I am not an easy laugher. At the movies, I can sit through an entire comedy stone-faced without cracking a smile, and afterward honestly say that I thought it was pretty funny. I can watch a stand-up comedian do a truly hilarious set and as everyone else in the room collapses in guffaws and chortles, I will be sitting still, half-smiling, thinking that yes, this is indeed quite funny, even though I am not actually breaking into laughter.
I don’t know why this is. Maybe I simply have a high laughter threshold, or maybe I have some sort of deep repression thing going on. I don’t know and I suppose I don’t really care. I do have friends who can make me laugh on a regular basis, and it’s because they’re really fucking funny. But a lot of times when I’m laughing at something witty you said, I’ll cop to it—I’m being polite. I am fake-laughing at you out of a sense of obligation and to make us all feel just that little more comfortable. Sorry.
For my Worst. Night. Ever., you nearly unanimously voted to send me to the Hawthorne Laughter Club. This was the right vote, Blogtown. This was the option that, for me personally, had the highest discomfort factor. (The other two options sounded potentially fun, although the hackey sack thing just sounded boring, not actively awful.) The weekly meetings are exactly what you imagine: A group of people meeting for an hour and laughing at each other in a series of laughter exercises. The idea is that fake-laughing will eventually turn into real laughter, and both real and fake laughter are good for the body in a number of ways. Laughing engenders deep breathing and enhanced circulation, and by activating those smiley muscles, the brain releases those good-feeling chemicals it keeps stored up in its little braintubes.
This past Sunday, which surely must have been the hottest day of the year so far, I trudged to the yoga studio behind the Hawthorne Wellness Center, not really sure what to expect or how I would react to it. The studio was blessedly air conditioned, and although I was the only new participant, I received a generally warm welcome, or at least not outright suspicion. Our instructor was wearing a clown getup, right down to oversized clown shoes and makeup—the costume is something she saves for the fifth Sunday of every month, and not something she normally does on a weekly basis. Either way, though, this was not going to be a typical yoga class by any means.
I was one of nine participants in the class, and of course our instructor asked right off the bat, “Is this anyone’s first time to Laughter Club?” I alone raised my hand. When asked how I heard about it, I should have said something vague, like “the internet.” Instead I copped to being a writer for the Mercury on assignment. (Nobody laughed at this.)
We all stood in a circle as the instructor led us through a series of exercises, all of which involved deep breathing and loosening our limbs while vocalizing some form of “ha ha ha” or “ho ho ho” or “hee hee hee.” A couple exercises were repeated throughout the session as refrains, including one in which we all said “very good, very good” and then raised our arms up and saying “Yaaayyyyyy!” After doing this a few times, it stopped feeling ridiculous, believe it or not.
Some of the other exercises made me feel a bit squirmier.

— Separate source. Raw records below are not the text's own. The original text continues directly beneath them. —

Computed properties of Sr3SnTi2O9 (P-3m1)

This crystal was derived from Sr3ZrTi2O9 (P-3m1; itself made from SrTiO3 by substitution) by replacing Zr by Sn.

We optimised the atoms and lattice with plane-wave LDA in Quantum ESPRESSO, keeping the symmetry. We then ran r2SCAN (VASP) and optB86b-vdW (VASP) on the result. For comparison we relaxed it with the machine-learned potential MACE-MPA-0.

Computing times, on virtual CPUs of a shared server
Method | k-points | One run
LDA (Quantum ESPRESSO) | 5×5×4 | 1.9 min on 8 CPUs
optB86b-vdW (VASP) | 5×5×4 | not given
r2SCAN (VASP) | 5×5×4 | not given
MACE-MPA-0 | n/a | under 1 s on 1 CPU
One run is the wall time to compute the 15-atom cell from scratch, at fixed geometry with those k-points, plus any analysis of its bands, orbitals and charges, which differs between methods.

The crystal is trigonal, P-3m1 (No. 164), with a = 5.530 Å, c = 6.786 Å. Its sites are O 6i (0.3407, 0.1704, 0.174), 3f (0, 1/2, 1/2); Ti 2d (2/3, 1/3, 0.337); Sr 2d (1/3, 2/3, 0.173), 1b (0, 0, 1/2); Sn 1a (0, 0, 0). Ti has 6 O at 1.92 to 1.94 Å; Sn has 6 O at 2.01 Å.

Property | Method and value
Band gap (eV) | LDA gives 2.63, r2SCAN gives 3.13, optB86b-vdW gives 2.65
Formation energy (eV/atom) | LDA gives −3.234, MACE-MPA-0 gives −2.975
Volume per atom (Å³) | LDA gives 11.98, MACE-MPA-0 gives 12.74
Bulk modulus (GPa) | MACE-MPA-0 gives 161
Harmonic-mean electron mass (m_e) | optB86b-vdW gives 1.159
Harmonic-mean hole mass (m_e) | optB86b-vdW gives 1.09

In LDA the gap is indirect; the valence edge is mainly O p; the conduction edge is mainly Ti d.

At 0 K, MACE-MPA-0 finds a vibration that is very soft or unstable.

Trigonal CuZn3O4 from first principles

This crystal was modelled from MgZn3O4 (P3m1; itself made from ZnO by substitution) by replacing Mg by Cu.

How was it computed?
Quantum ESPRESSO relaxed the cell in PBEsol, with GBRV 1.5 ultrasoft PBEsol pseudopotentials, cutoffs of 60 Ry for the orbitals and 480 Ry for the density, and Gaussian smearing of 0.1 eV. A copy was also relaxed with the machine-learned potential MACE-MPA-0.

Computing times, on virtual CPUs of a shared server
Method | k-points | One run
PBEsol (Quantum ESPRESSO) | 12×12×4 | 4 min on 16 CPUs
MACE-MPA-0 | n/a | under 1 s on 1 CPU
One run is the wall time to compute the 8-atom cell from scratch, at fixed geometry with those k-points, plus any analysis of its bands, orbitals and charges, which differs between methods.

The density of states is a broadened average over interpolated bands, and can be 20% or more from the value at the Fermi level itself. PBEsol often misses the gap of magnetic compounds like this one. The spins were started parallel, and another order may lie lower.

Where are the atoms?
data_CuZn3O4
_symmetry_space_group_name_H-M 'P3m1'
_symmetry_Int_Tables_number 156
_cell_length_a 3.215
_cell_length_b 3.215
_cell_length_c 10.438
_cell_angle_alpha 90
_cell_angle_beta 90
_cell_angle_gamma 120
loop_
_atom_site_label
_atom_site_fract_x
_atom_site_fract_y
_atom_site_fract_z
O1 0.3333 0.6667 0.4399
O2 0 0 0.1925
O3 0.3333 0.6667 0.9405
O4 0 0 0.6896
Cu1 0.3333 0.6667 0.2475
Zn1 0 0 0.002
Zn2 0.3333 0.6667 0.75
Zn3 0 0 0.4987

What does the calculation predict?
Property | Method and value
Formation energy (eV/atom) | MACE-MPA-0 gives −1.301
Spin moment per atom (μB) | PBEsol gives 0.05
Volume per atom (Å³) | PBEsol gives 11.68, MACE-MPA-0 gives 12.27
Bulk modulus (GPa) | MACE-MPA-0 gives 128
Density of states at E_F (states/eV per atom) | PBEsol gives 0.42

It has no band gap in PBEsol, and the states at the Fermi level are mainly Cu d and O p.

What is known of its stability?
At 0 K, MACE-MPA-0 finds no imaginary vibration in a supercell of 32 atoms.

Trigonal AcScSeO6 from first principles

This crystal was derived from AcScTeO6 (P312) by replacing Te by Se.

How was it computed?
Our DFT code relaxed the cell in r2SCAN, with our DFT code's soft PAW datasets, plane waves to 590 eV, Gaussian smearing of 0.02 eV. That geometry also served for the hybrid HSE06 (our DFT code) and the hybrid HSE12+SOC (our DFT code). A copy was also relaxed with PBEsol (our DFT code).

Computing times, on virtual CPUs of a shared AMD EPYC server
Method | k-points | One run
r2SCAN (our DFT code) | 5×5×5 | 44 s on 1 CPU
PBEsol (our DFT code) | 5×5×5 | 23 s on 1 CPU
r2SCAN+D3(BJ) (our DFT code) | 5×5×5 | 22 s on 1 CPU
mTASK (VASP) | 5×5×5 | not given
HSE06 (our DFT code) | 3×3×3 | 70 s on 1 CPU
HSE12+SOC (our DFT code) | 3×3×3 | 14 min on 2 CPUs
HSE06+BSE (VASP) | 5×5×5 | not given
One run is the wall time to compute the 9-atom cell from scratch, at fixed geometry with those k-points, plus any analysis of its bands, orbitals and charges, which differs between methods. The time of a method with +BSE in its name includes its semilocal bands and screening, but not the run whose gap it borrows.

HSE12 is a refit of the screened hybrid HSE06, with more exact exchange.

What does the calculation predict?
Band gap (eV): r2SCAN gives 2.80, HSE06 gives 4.00, PBEsol gives 2.17, HSE12+SOC gives 4.46
Formation energy (eV/atom): r2SCAN gives −2.459, PBEsol gives −2.343
Volume per atom (Å³): r2SCAN gives 13.83, PBEsol gives 13.67
Mean static permittivity: r2SCAN gives 15.3, PBEsol gives 16.2
Bulk modulus (GPa): PBEsol gives 133
Harmonic-mean electron mass (m_e): r2SCAN gives 0.574, PBEsol gives 0.555
Harmonic-mean hole mass (m_e): r2SCAN gives 1.39, PBEsol gives 1.35

In r2SCAN the gap is direct; the valence edge is mainly O p. mTASK in the program VASP disagrees on the harmonic-mean electron mass, giving 0.862 m_e. Excitons were added by the Bethe-Salpeter equation (HSE06+BSE, in VASP), on r2SCAN bands moved rigidly to the gap of HSE06. In tests, such excitons' binding energies lay 10 to 90% above those of published calculations. The ions are held still. In a polar crystal their screening weakens the real binding, at times severalfold if it is well under 1 eV. The equation's k-mesh and limited bands can put its refractive index 5% off, or 10% near the absorption edge. HSE06's gap is often 1 to 3 eV too narrow in a wide-gap crystal, and about 1 eV in a thin film, which puts the excitons too low by as much, and an index up to 15% too high. In HSE06+BSE, the lowest direct exciton's binding energy is 0.77 eV and the mean refractive index at 589 nm is 2.01. The binding energy counts from the smallest direct gap, and that exciton is dark or weak.

What is known of its stability?
At 0 K, r2SCAN finds no imaginary vibration at the zone centre, though the machine-learned potential SevenNet-0+D3(BJ) finds it unstable, with imaginary vibration in a supercell of 72 atoms (down to 28i cm⁻¹).

Where are the atoms?
Trigonal, P312 (No. 149), with a = 5.227 Å, c = 5.258 Å
O 6l (0.3736, 0.3101, 0.199)
Sc 1a (0, 0, 0)
Se 1e (2/3, 1/3, 0)
Ac 1d (1/3, 2/3, 1/2)

Ac has 6 O at 2.53 Å; Sc has 6 O at 2.09 Å; Se has 6 O at 1.81 Å.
Trigonal CrTi2HfN4 from first principles

CrTi2HfN4 was built from CrTi2ZrN4 (R3m; itself made from TiN by substitution) by replacing Zr by Hf.

Method
We optimised the atoms and lattice with plane-wave PBEsol in VASP, keeping the symmetry. For comparison we relaxed it with the machine-learned potential MACE-MPA-0.

Computing times, on virtual CPUs of a shared Intel Xeon server
Method | k-points | One run
PBEsol (VASP) | 14×14×14 | not given
r2SCAN (VASP) | 14×14×14 | not given
OFR2 (VASP) | 14×14×14 | not given
MACE-MPA-0 | n/a | under 1 s on 1 CPU
PBEsol+DMFT (w2dynamics) | 12×12×12 | 20 min on 8 CPUs
One run is the wall time to compute the 8-atom cell from scratch, at fixed geometry with those k-points, plus any analysis of its bands, orbitals and charges, which differs between methods. DMFT's k-points and times are for primitive cells, which can have fewer atoms, and one run covers its bands and all the iterations of its loop.

The density of states is a broadened average over interpolated bands, and can be 20% or more from the value at the Fermi level itself. The spins were started parallel, and another order may lie lower.

Structure
The crystal is trigonal (R3m). Its primitive cell in JSON:
{"lattice_angstrom": [[-3.0434, 0.0, 0.0], [1.5217, -2.6356, 0.0], [1.5217, 0.8785, 9.5824]], "species": ["N", "N", "N", "N", "Ti", "Ti", "Cr", "Hf"], "fractional": [[0.2446, 0.6223, 0.867], [0.7466, 0.8733, 0.6199], [0.261, 0.1305, 0.3915], [0.7465, 0.3732, 0.1197], [0.995, 0.9975, 0.9924], [0.4953, 0.2477, 0.743], [0.0067, 0.5033, 0.51], [0.5043, 0.7522, 0.2565]]}

Properties
Formation energy (eV/atom): PBEsol gives −1.594, MACE-MPA-0 gives −1.426
Spin moment per atom (μB): PBEsol gives 0.26
Volume per atom (Å³): PBEsol gives 9.61, MACE-MPA-0 gives 9.86
Bulk modulus (GPa): MACE-MPA-0 gives 248
Density of states at E_F (states/eV per atom): PBEsol gives 0.33

It has no band gap in PBEsol. Dynamical mean-field theory (PBEsol+DMFT in w2dynamics; U = 5.7 eV and J = 0.7 eV on Cr d; U = 4.6 eV and J = 0.57 eV on Ti d; a static U of 6 eV on N p) describes the paramagnet at 600 K. Such results depend on U and J, and some true Mott insulators stay metals. The paramagnet is a bad metal, in which d electrons of Cr scatter too strongly to form quasiparticles, so it has no mass enhancement. It has unscreened d moments of up to 1.9 μB.

Stability
At 0 K, MACE-MPA-0 finds no imaginary vibration in a supercell of 32 atoms.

Magnetic moments of Li2GdCu9 (P4/mbm)

The starting structure is that of DyNi9In2 (P4/mbm), with Dy replaced by Gd, Ni replaced by Cu, and In replaced by Li.

VASP relaxed the atoms and the lattice in PBE+U, with PBE PAW potentials (Li_sv, Cu, Gd), a 520 eV cutoff, Gaussian smearing of 0.1 eV, U = 6 eV on Gd f and 3×3×6 k-points along the computed cell's own vectors. The spins are collinear and spin–orbit coupling is left out, so no moment has an orbital part. An atom's moment is the part within a sphere round it, so the atoms' moments needn't add up to the cell's. In a test, a search of spin orders like the one below ended with antiparallel spins for three in four known antiferromagnets, and with parallel ones for seven in eight ferromagnets.

Computing times, on virtual CPUs of a shared Intel Xeon server
Method | k-points | Work | Runs | Total CPU time
PBE+U (VASP) | 3×3×6 | 1 cell of 24 atoms, relaxed | 6 | 7.5 h
A total includes any relaxation, mostly from another method's geometry, and further runs for band edges, spin states, other properties or references, whose cells and meshes can differ.

The PBE+U formation energy is against the pure elements, each relaxed by the same method, and has no fitted corrections. In a test on known compounds, such values lay typically 0.05 eV per atom from measured enthalpies, and over 0.18 in one case of ten. It doesn't show whether the crystal is stable against other compounds.

Property | Method and value
Net spin moment of the 24-atom cell | PBE+U gives 0.00 μB
Formation energy | PBE+U gives −0.112 eV/atom
Volume | PBE+U gives 14.31 Å³ per atom

In PBE+U the state given has antiparallel spins that cancel, and no gap or one of under 0.1 eV. Its spins started with sizes of 7 μB on Gd. The crystal was first relaxed from a start with parallel spins, and one other pattern of signs was then tried at that geometry. That lay 4 meV per atom of Gd below the first state, so it was relaxed in its turn and is the one given. The first had parallel spins, with a net moment of 14.61 μB for this cell. So small a difference leaves the true order open. The relaxation kept the symmetry of the atoms and their starting spins. Any distortions of under 0.02 Å were then averaged out.

The crystal is tetragonal (P4/mbm). Its 24-atom cell in extended XYZ format, in Å:
24
Lattice="8.3394 0 0 0 8.3394 0 0 0 4.9392" pbc="T T T"
Li 5.12 0.951 0
Li 3.219 7.389 0
Li 7.389 5.12 0
Li 0.951 3.219 0
Cu 1.511 5.681 3.738
Cu 6.828 2.658 3.738
Cu 2.658 1.511 3.738
Cu 5.681 6.828 3.738
Cu 6.828 2.658 1.201
Cu 1.511 5.681 1.201
Cu 5.681 6.828 1.201
Cu 2.658 1.511 1.201
Cu 5.916 4.679 2.47
Cu 2.423 3.66 2.47
Cu 6.593 0.51 2.47
Cu 1.746 7.83 2.47
Cu 4.679 2.423 2.47
Cu 3.66 5.916 2.47
Cu 0.51 1.746 2.47
Cu 7.83 6.593 2.47
Cu 0 4.17 2.47
Cu 4.17 0 2.47
Gd 4.17 4.17 0
Gd 0 0 0

Spin moments in μB, in the same order of atoms:
PBE+U: 0.00 0.00 0.00 0.00 0.00 0.00 0.00 0.00 0.00 0.00 0.00 0.00 0.00 0.00 0.00 0.00 0.00 0.00 0.00 0.00 0.00 0.00 6.94 −6.94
Trigonal Sn6C5Ge from first principles

Sn6C5Ge was modelled from Si6C5Ge (P3m1; itself made from SiC by substitution) by replacing Si by Sn.

How was it computed?
GPAW relaxed the cell in LDA, with GPAW's LDA PAW data sets, plane waves to 550 eV, Gaussian smearing of 0.1 eV. A copy was also relaxed with the machine-learned potential SevenNet-0.

Computing times, on virtual CPUs of a shared server
Method | k-points | One run
LDA (GPAW) | 10×10×2 | 2.1 min on 6 CPUs
SevenNet-0 | n/a | under 1 s on 1 CPU
One run is the wall time to compute the 12-atom cell from scratch, at fixed geometry with those k-points, plus any analysis of its bands, orbitals and charges, which differs between methods.

A machine-learned potential finds that this structure, once disturbed, distorts and gains at least 41 meV per atom. The density of states is a broadened average over interpolated bands, and can be 20% or more from the value at the Fermi level itself. The formation energy's elemental references include diamond-cubic C.

Where are the atoms?
data_Sn6C5Ge
_symmetry_space_group_name_H-M 'P3m1'
_symmetry_Int_Tables_number 156
_cell_length_a 3.574
_cell_length_b 3.574
_cell_length_c 18.435
_cell_angle_alpha 90
_cell_angle_beta 90
_cell_angle_gamma 120
loop_
_atom_site_label
_atom_site_fract_x
_atom_site_fract_y
_atom_site_fract_z
C1 0 0 0.0115
C2 0.3333 0.6667 0.1669
C3 0.6667 0.3333 0.3224
C4 0 0 0.4778
C5 0.6667 0.3333 0.8558
Sn1 0 0 0.1291
Sn2 0.3333 0.6667 0.2842
Sn3 0.6667 0.3333 0.4396
Sn4 0 0 0.5949
Sn5 0.3333 0.6667 0.8183
Sn6 0.6667 0.3333 0.974
Ge1 0.3333 0.6667 0.6755

What is known of its stability?
At 0 K, SevenNet-0 finds it unstable, with imaginary vibration in a supercell of 48 atoms (down to 41i cm⁻¹). In LDA it is unstable against its elements.

What does the calculation predict?
Property | Method and value
Formation energy (eV/atom) | LDA gives 0.770, SevenNet-0 gives 0.714
Volume per atom (Å³) | LDA gives 17.00, SevenNet-0 gives 18.07
Bulk modulus (GPa) | SevenNet-0 gives 116
Density of states within 0.4 eV of E_F (states/eV per atom) | LDA gives 0.17

It has no band gap in LDA.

Ta7NbPb (Imm2)

Ta7NbPb was derived from Nb8In (I4/mmm) by replacing In by Pb, then replacing 87.5% of the Nb by Ta in an ordered pattern.

The geometry is from r2SCAN (our DFT code, 500 eV cutoff) under symmetry constraints. Values from the hybrid HSE06 (our DFT code), PBEsol (our DFT code) and the machine-learned potential SevenNet-0 follow a separate relaxation.

Computing times, on virtual CPUs of a shared AMD EPYC server
Method | k-points | One run
r2SCAN (our DFT code) | 9×9×9 | 3 min on 2 CPUs
r2SCAN (VASP) | 9×9×9 | not given
PBEsol (our DFT code) | 9×9×9 | 3.1 min on 1 CPU
OFR2 (VASP) | 9×9×9 | not given
r2SCAN+rVV10 (our DFT code) | 9×9×9 | 2.5 min on 1 CPU
HSE06 (our DFT code) | 9×9×9 | 1.8 min on 16 CPUs
SevenNet-0 | n/a | under 1 s on 1 CPU
One run is the wall time to compute the 9-atom cell from scratch, at fixed geometry with those k-points, plus any analysis of its bands, orbitals and charges, which differs between methods.

HSE06 tends to make a metal's bands too wide and its moments too large, so a GGA is often nearer to measurement. The density of states is a broadened average over interpolated bands, and can be 20% or more from the value at the Fermi level itself.

The crystal is orthorhombic, Imm2 (No. 44), with a = 3.437 Å, b = 10.240 Å, c = 9.569 Å. Its sites are Ta 4d (0, 0.3274, 0.329), 4d (0, 0.3256, 0.671), 4d (0, 0.3419, 0.999), 2a (0, 0, 0.671); Nb 2a (0, 0, 0.329); Pb 2a (0, 0, 0.001).

Property | r2SCAN | HSE06 | PBEsol | SevenNet-0
Formation energy (eV/atom) | 0.085 | 0.037 | 0.102 | 0.105
Volume per atom (Å³) | 18.71 | 18.72 | 18.31 | 18.72
Bulk modulus (GPa) | n/a | n/a | n/a | 162
Density of states within 0.4 eV of E_F (states/eV per atom) | 0.82 | 0.61 | 0.89 | n/a

It has no band gap in r2SCAN, and the states at the Fermi level are mainly Ta d. It has none in HSE06 either.

At 0 K, SevenNet-0 finds no imaginary vibration in a supercell of 36 atoms. In r2SCAN it is unstable against its elements.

Computed properties of In4SiGe3P4 (Cm)

In4SiGe3P4 was derived from AlSiP (R3m) by replacing 75% of the Si by Ge in an ordered pattern, then replacing Al by In.

Method
We optimised the atoms and lattice with plane-wave r2SCAN in our DFT code, keeping the symmetry. For comparison we relaxed it with the hybrid HSE06 (our DFT code) and PBEsol (our DFT code).

Computing times, on virtual CPUs of a shared AMD EPYC server
Method | k-points | One run
r2SCAN (our DFT code) | 8×5×8 | 2.2 min on 2 CPUs
r2SCAN (VASP) | 8×5×8 | not given
PBEsol (our DFT code) | 8×5×8 | 3 min on 1 CPU
Hartree-Fock (our DFT code) | 4×3×4 | 3.2 min on 2 CPUs
HSE06 (our DFT code) | 8×5×8 | 85 s on 16 CPUs
One run is the wall time to compute the 12-atom cell from scratch, at fixed geometry with those k-points, plus any analysis of its bands, orbitals and charges, which differs between methods. Semilocal runs correct the energies, forces and stresses of Hartree-Fock (our DFT code) for a coarse k-mesh, and a single run's time leaves them out.

The formation energy's elemental references include orthorhombic P.

Structure
data_In4SiGe3P4
_symmetry_space_group_name_H-M 'Cm'
_symmetry_Int_Tables_number 8
_cell_length_a 20.468
_cell_length_b 4.093
_cell_length_c 7.088
_cell_angle_alpha 90
_cell_angle_beta 96.63
_cell_angle_gamma 90
loop_
_atom_site_label
_atom_site_fract_x
_atom_site_fract_y
_atom_site_fract_z
In1 0.0014 0 0.001
In2 0.5042 0 0.501
In3 0.8317 0 0.2778
In4 0.332 0 0.7768
Ge1 0.671 0 0.8872
Ge2 0.1705 0 0.3932
Ge3 0.132 0 0.0435
Si1 0.6336 0 0.5449
P1 0.7867 0 0.9285
P2 0.2862 0 0.4291
P3 0.9563 0 0.3204
P4 0.4564 0 0.8173

Properties
Property | r2SCAN | HSE06 | PBEsol
Band gap (eV) | 0.56 | 0.92 | 0.24
Formation energy (eV/atom) | −0.197 | −0.171 | −0.095
Volume per atom (Å³) | 24.58 | 24.56 | 24.30
Bulk modulus (GPa) | n/a | n/a | 67

In r2SCAN the gap is direct; the valence edge is mainly P p and Ge p. Hartree-Fock typically makes a semiconductor's gap 5.9 eV too wide. Hartree-Fock in our DFT code disagrees on the band gap, giving 6.13 eV.

Stability
At 0 K, PBEsol finds no imaginary vibration at the zone centre.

In one, each member of the circle took turns speaking out loud in gibberish for a few seconds. In another, we had to “laugh” our name out loud to the group. For my part, I think I kicked ass at both of these, despite any inner reluctance; this was my W.N.E. fate and I was going to embrace it head on. People laughed at me, but that was the whole point. (It also would have been weirder if I had been the only one in the group not willing to participate, which was totally an option, I should add.)
On the whole, it felt less like a yoga class and more like a theater exercise. Indeed, the yoga elements were absolutely minimal; there was no stretching, no sun salutations, no downward-facing dogs, or what have you. I bet almost all acting and improv classes make you do things far more goofy and embarrassing that anything I underwent at Laughter Club. The idea behind organized, willful laughing such as this seems to be more about getting over your inhibitions and embracing the awkwardness. And having done it—once—I actually think there is some validity to this! The true butt-clenching awkwardness I experienced in the beginning of the session gradually began to dissipate. It helped that everyone else was friendly and smiling and slightly self-conscious about all of it.
After just over an hour, the class came to a close. Had any of my fake laughter turned into genuine giggles? No, I can’t say that it did. But at the end, I did feel relaxed, perhaps even a little sleepy. At the very least, it was nice to be inside an air-conditioned room during the hottest part of the afternoon. Afterwards, as I was putting my shoes on, I was surprised when one of the class participants told me she hated laughter yoga at first—it took her six sessions before she got over her qualms. I don’t think I’ll ever get that far, but it’s good to know that if we get another Sunday as hot as the last one, there’s an air-conditioned yoga studio that’s welcome to all, provided they’re willing to at least pretend to laugh.